The 2004 Boxing-day Tsunami destroyed the livelihood for many people in Western Simeulue, West Aceh in Indonesia. The Norwegian Red Cross initiated livelihood development activities through organising 11 groups and training them in different aspects of business management, as well as establishing an umbrella organisation to coordinate activities after the project is finished, by the end of 2009.Mat weaving is an old tradition in Sigulai, as well as in other places in Simeulue. The mats have many applications, from covering floors, to materials for containers for rice and other things. They are also used as gifts during wedding ceremony, and young girls start weaving their mats from an early age in preparation for this.
Meeting with the victims of the 2004 Boxing-day tsunami, the Norwegian Red Cross was urged to help them start livelihood activities. They decided to organise women in groups and train them, so that they might generate income to help their families. Mat weaving turned out to be a popular activity as basis for such groups, including with the Melekhewa (“diligent”) group in the Sigulai village, counting 49 members.
Jami is the senior member of the Melekhewa group. She is a widow with seven children, and works hard to help them through university – five have already finished, and the last two are now studying! She describes the benefits of joining the group, underlining the cooperation between the women, developing new products like bags, tissue boxes and more. The training on how to run a small business has been very important, as has the group marketing and sales efforts been. For those investing their revenue in opening a small business, the access to saving and borrowing money through a microfinance scheme has also been a fantastic support.
For Jami, the income from weaving mats has been a means to educating her children. Others have started small businesses; small shops or cafes, trading cloth or other products, breeding chicken or fish, and more.

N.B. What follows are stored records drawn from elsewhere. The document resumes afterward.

Computed values

1. TaOS (Cmmm), at 8 GPa: GGA-PBE volume 15.0 Å3/atom
2. Ru4GeSi (P-6m2): MACE-MPA-0 (machine-learned potential) (remark: without LO-TO splitting) highest phonon wavenumber at q = 0 (without LO–TO splitting) 309 cm-1
3. ErTlSeTe (R3m): GGA-PBE volume 32.1 Å3/atom
4. ZnSiO<sub>3</sub> (C2/m), -0.75% uniaxial strain along [010]: PW91 (remark: doubtful) hole effective mass (harmonic mean over directions) 2.117 m₀
5. GeSb2SeTe3 (Imm2): PET-OMAD-S (machine-learned potential) lowest zone-centre optic mode frequency (negative when imaginary) -92.37 cm-1
6. ZrPdS<sub>4</sub> (P2/m), +1.2% biaxial strain in the (100) plane: rVV10 volume 21.2 Å3/atom
7. Sc5AlN6 (C2/m), +2.25% uniaxial strain along [100], other dimensions held: r2SCAN meta-GGA average distance from each atom to its closest neighbor 2.204 Å, minimum distance from Sc to its nearest neighbors 2.216 Å, longest Sc–neighbour distance in the first coordination sphere 2.300 Å
8. AuAl (R-3m): DFT-LDA stiffness matrix element C13 131.7 GPa, stiffness matrix element C33 265.9 GPa, stiffness matrix element C44 61.21 GPa, ν<sub>H</sub> 0.400
9. MnFe (P4/mmm), +2.4% uniaxial strain along [001], other dimensions held: MEAM (force field) E(ε) − E(0) 3.932 meV/atom, applied uniaxial stress (σ > 0 for tension) 4.267 GPa
10. defect chalcopyrite CdAl2S4 (I-4): GGA-PBEsol (remark: doubtful) hole effective mass (harmonic mean over directions) 1.968 m₀
11. Na2TiMoO6 (#123): GGA-PBE polycrystalline shear modulus in the Voigt-Reuss-Hill approximation 96.34 GPa, Hill-averaged Young's modulus 242.9 GPa, stiffness matrix element C11 387.6 GPa, stiffness matrix element C12 73.87 GPa, stiffness matrix element C13 70.25 GPa, stiffness matrix element C33 324.9 GPa
12. TiAsCl (P3m1): DFT-LDA bulk modulus B<sub>0</sub> 39 GPa
13. HfSnO<sub>4</sub> (Pmma): r2SCAN+D3(BJ)-ATM electron band mass 0.75 m₀
14. HfO2 (Pca21): DFT-LDA (remark: doubtful: it includes the strain energy of another functional's geometry) ΔE (vs. P21/c phase) 11.21 meV/atom
15. 1T-HfSe<sub>2</sub> (P-3m1): PBE+D3(BJ) volume 24.2 Å3/atom
16. Mn2Fe5Pt (Amm2), on the lattice of Mn2Fe5Ni: GGA-PBE magnetic moment per atom 1.67 Bohr magnetons per atom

Suryawati works for Aspekasi, the umbrella organisation set up to help the women groups develop further, assisting with marketing and sales, and coordinating microfinance activities. She tells us that the 11 groups differ in size and focus. The smallest group has 25 members, while the largest has 70. The total number of members is about 450, much larger than the original target of 240 – and most are growing. Some groups are more focused on mat weaving, others on micro finance and savings, and some are more active than other.
Suryawati is optimistic about the future, and thinks the groups as well as Aspekasi are maturing and can manage after the project ends later this year. Even if some members are worried about losing the regular follow-up, most realise that the training they have gone through and the time spent together have strengthened them so that they now can function independently. Judging from the Melekhewa women, she just may be right!

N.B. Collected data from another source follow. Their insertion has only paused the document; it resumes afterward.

Computed values

tetragonal LaAu2B2 (space group #139) was studied in optB88-vdW, where its heat of formation equals -0.13 eV per atom.
Within LDA, tetragonal ordered Hf0.5Ti0.5O2 (space group #141) (remark: doubtful: it includes the strain energy of another functional's geometry) is found to have a heat of formation of -3.59 eV per atom. Experimentally, HfTiO4 (orthorhombic alpha-PbO2 type, disordered, Pbcn) has a formation enthalpy of -2034 kJ/mol, or -3.513 eV/atom (powder, 298 K, oxide-melt solution calorimetry with tabulated oxide enthalpies).
Ti2Ga (space group P63/mmc) was studied in PET-OMat-S (machine-learned potential), where its heat of formation equals -0.41 eV per atom. Measurements on Ti2Ga (P63/mmc) find a formation enthalpy of -117 kJ/mol, or -0.404 eV per atom (give or take 0.015, by high-temperature direct synthesis calorimetry).
Within PBEsol, trigonal Nb2TaCN2 (space group #156) is found to have a heat of formation of -1.00 eV per atom.
trigonal MoNbSi (space group #156) was studied in r2SCAN, where its heat of formation equals 0.09 eV per atom.
trigonal CaCd2Sb2 (space group #164) was studied in PBE, where its heat of formation equals -0.47 eV per atom.
trigonal VWCN (space group #156) was studied in PBEsol, where its heat of formation equals -0.69 eV per atom.
Within PBEsol, Ba3SrN2Br2 (space group Pm) is found to have a heat of formation of -1.37 eV per atom.
Within PET-MAD-S 1.6 (machine-learned potential), LiPN2 (space group I-42d) is found to have a heat of formation of -0.99 eV per atom.
Within PBE, L12 LaPd3 is found to have a heat of formation of -0.76 eV per atom.
Within PET-OMAD-S (machine-learned potential), Sc3RhAu2 (space group P-3m1) is found to have a heat of formation of -0.85 eV per atom.
monoclinic NbAs2 (niobium diarsenide) (space group #12) was studied in LDA (remark: doubtful: it includes the strain energy of another functional's geometry), where its heat of formation equals -0.60 eV per atom.
Within SevenNet-l3i5 (machine-learned potential), L10 PdCd is found to have a heat of formation of -0.41 eV per atom.
CuInSe2 (space group R-3m) was studied in PBE, where its heat of formation equals -0.29 eV per atom. In experiments on CuInSe2 (I-42d), the formation enthalpy is -200 kJ/mol.
D022-TiGa3 was studied in PET-OMat-S (machine-learned potential), where its heat of formation equals -0.36 eV per atom.
InBNP (space group P3m1) was studied in LDA, where its heat of formation equals -0.29 eV per atom.
Within PET-OMat-S (machine-learned potential), NaZnGe (space group P4/nmm) is found to have a heat of formation of -0.10 eV per atom.
trigonal HfMoSi (space group #156) was studied in r2SCAN, where its heat of formation equals -0.08 eV per atom.
Within PET-OMAD-S (machine-learned potential), rhombohedral RbInSe2 (rubidium indium diselenide) (space group #166) is found to have a heat of formation of -0.83 eV per atom.
fluorite-type AuIn2 was studied in r2SCAN, where its heat of formation equals -0.31 eV per atom. In the lab, it shows a formation enthalpy of -18 kcal/mol (298.15 K).
layered perovskite K2MgF4 was studied in PBE, where its heat of formation equals -3.11 eV per atom.
Within PBEsol, cubic KLi2Sb (space group #225) is found to have a heat of formation of -0.52 eV per atom.
Within MACE-MPA-0 (machine-learned potential), tetragonal HfTaCN (space group #123) is found to have a heat of formation of -1.12 eV per atom.
Be5Pd (space group F-43m) was studied in PBEsol, where its heat of formation equals -0.33 eV per atom.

DFT-PBE run on beta-yttrium pyrosilicate (C2/m, no. 12), Y-site In, on 1 of 8 sublattice sites finished: ΔE_sub = 5.60 eV
DFT-PBE run on MoGeSi (I4mm, no. 107), (110) surface plane, 9.3 Å thick layer finished: electron work function = 4.25 eV
DFT-PBEsol run on cupric oxide (P4_2/mmc, no. 131) finished: near-Fermi-level density of states (DOS, window half-width ≈ 0.4 eV) = 0.563 states/eV per atom
HSE06@PBE run on mercury sulfide (P3_221, no. 154), S-site Bi, on 1 of 12 sublattice sites finished: computed E_LUMO − E_HOMO = 0.816 eV, total magnetization of the cell = 1 Bohr magnetons, largest atomic spin magnetic moment = 0.241 Bohr magnetons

NorCross Mat-weaving Livelihood Project
- Responding to the emergency after the 2004 Boxing-day Tsunami, the Norwegian Red Cross (NorCross) initiated several projects in the Indonesian province Aceh, North Sumatra, in close co-operation with the Indonesian Red Cross and Red Crescent Society (PMI).
- Activities on the island of Simeulue, situated in the western part of Aceh, included both infrastructure development and capacity building, the livelihood projects being a part of the latter.
- A total of 450 women have joined of one of 11 village-based groups established as a part of the project, each with from 25 to 70 members.
- The women have received training, included in small business management and micro finance.
- The groups are based on weaving traditional mats, and help with diversifying products, as well as organising sales. They also operate micro-finance saving and borrowing for their members, enabling them to start small-scale businesses.
- The project also established the umbrella organisation Aspekasi, which assists the groups with marketing and sales, as well as with coordinating microfinance activities.